In the AI Software Tech stack, some of the elements - e.g. model formats and runtimes such as TFLite (now called LiteRT), PyTorch and ONNX - have become more widely accepted as practice. But when it comes to Edge AI compilers, today it's a collection of custom, proprietary implementations closely tied to SoCs, which proliferate vendor lock-in.
The solution could lie with industry-defining efforts spearheaded by hyperscalers like Google, Meta, AWS, Alibaba and Baidu, in close partnership with silicon vendors, to enable platforms built on open-source tooling. Such broad partnerships are crucial to create large, open and developer-friendly ecosystems with material scale.

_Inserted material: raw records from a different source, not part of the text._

Computed values

VCo6Ge (P4/mmm), (001) in-plane biaxial strain of -1%; PBEsol; calculated electronic band gap 0.00 eV
NiPtCu6 (P4/mmm); HSEsol; N(E) within ~0.2 eV of EF 0.265 states/eV per atom
C10H7Cl2NO3S (P-1); LDA (remark: doubtful: it includes the strain energy of another functional's geometry); heat of formation -0.32 eV/atom
Hf2ZrCo3 (P4/mmm); N12 (remark: doubtful); net magnetic moment μ 0.22 μB per atom
NaCaCoH6 (F-43m); MACE-MPA-0 (machine-learned potential); polycrystalline longitudinal elastic wave velocity vl 6.558 km s⁻¹; polycrystalline transverse sound velocity 3.780 km s⁻¹; Debye temperature (elastic) 590.2 K
Cu7Ag (Fm-3m); BEEF-vdW; ν (Hill average) 0.319; polycrystalline longitudinal elastic wave velocity vl 4.452 km s⁻¹; polycrystalline transverse sound velocity 2.294 km s⁻¹; Debye temperature (elastic) 324.0 K
scandium(III) sulfide (Fddd), +1.6% [001] uniaxial strain, lateral dimensions fixed; r²SCAN; calculated electronic band gap 1.38 eV; vs experiment: unstrained Sc2S3 (Fddd): band gap = 2.8 eV
L12 AgCu3 (Pm-3m); RPA@r²SCAN (remark: doubtful: it includes the strain energy of another functional's geometry); heat of formation 0.08 eV/atom
Ti3NbMn4 (Pmmm), +2.25% shear, axes [010] and [100]; PBEsol; N(E) within ~0.2 eV of EF 0.913 states/eV per atom; strain energy 1.072 meV per atom; σ_shear 1.264 GPa
TiPt3Au2 (Cmmm); HISS; N(E) within ~0.2 eV of EF 0.331 states/eV per atom
Pd2Cu3In2 (C2/m), same cell size and shape as Pd2Au3In2; PBEsol; N(E) within ~0.2 eV of EF 0.331 states/eV per atom; Hill shear modulus 13.66 GPa; E_VRH 37.79 GPa; ν (Hill average) 0.384; polycrystalline longitudinal elastic wave velocity vl 2.877 km s⁻¹; polycrystalline transverse sound velocity 1.250 km s⁻¹
VOBr3 (Aem2); MS1 (remark: doubtful); electron effective mass m* 3.35 m_0
Cs2CeBr6 (P-3m1); PET-OMat-S (machine-learned potential); minimum optical phonon frequency ω_min at the Γ point (imaginary modes negative) 11.90 1/cm
Cd2Sn3O8 (C2/m); r²SCAN; cell volume per atom 13.7 A^3/atom
ScAgIn2 (Fm-3m); MACE-MPA-0 (machine-learned potential); cell volume per atom 21.5 A^3/atom
dinickel germanide (P6_3/mmc), [11-20] axis strained uniaxially by -1.6%; r²SCAN; lattice constant c 5.038 Å; mass per unit volume 9.161 g/cm^3; mean distance to the closest neighbouring atom 2.365 Å; minimum distance from Ge to its nearest neighbors 2.288 Å; longest center-to-vertex distance in the Ge coordination polyhedron 2.681 Å; average lateral strain 0.685 %; vs experiment: unstrained Ni2Ge (NiAs type, P63/mmc): a = 3.95, c = 5.04 Å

The recently announced collaboration between Synaptics and Google Research addresses fragmentation challenges across NPU subsystem design and tooling and aims to set a new standard for AI application developer experiences at the IoT device edge. In addition to integrating scalable high-performance NPU IP, the effort centers on the IREE toolchain - an open-source, end-to-end compilation and runtime implementation based on the MLIR core framework. IREE includes support for inference acceleration on diverse hardware such as NPUs, CPUs and GPUs, and supports standard ML frameworks such as TFLite, PyTorch and ONNX.
Ultimately, solving the complex challenges of AI at the IoT edge requires a holistic strategy that combines an open-source software approach with an innovative silicon architecture. This integrated strategy is designed to make AI less daunting and more accessible, empowering developers, users and customers within the vast IoT space to unlock the full potential of artificial intelligence directly at the device edge.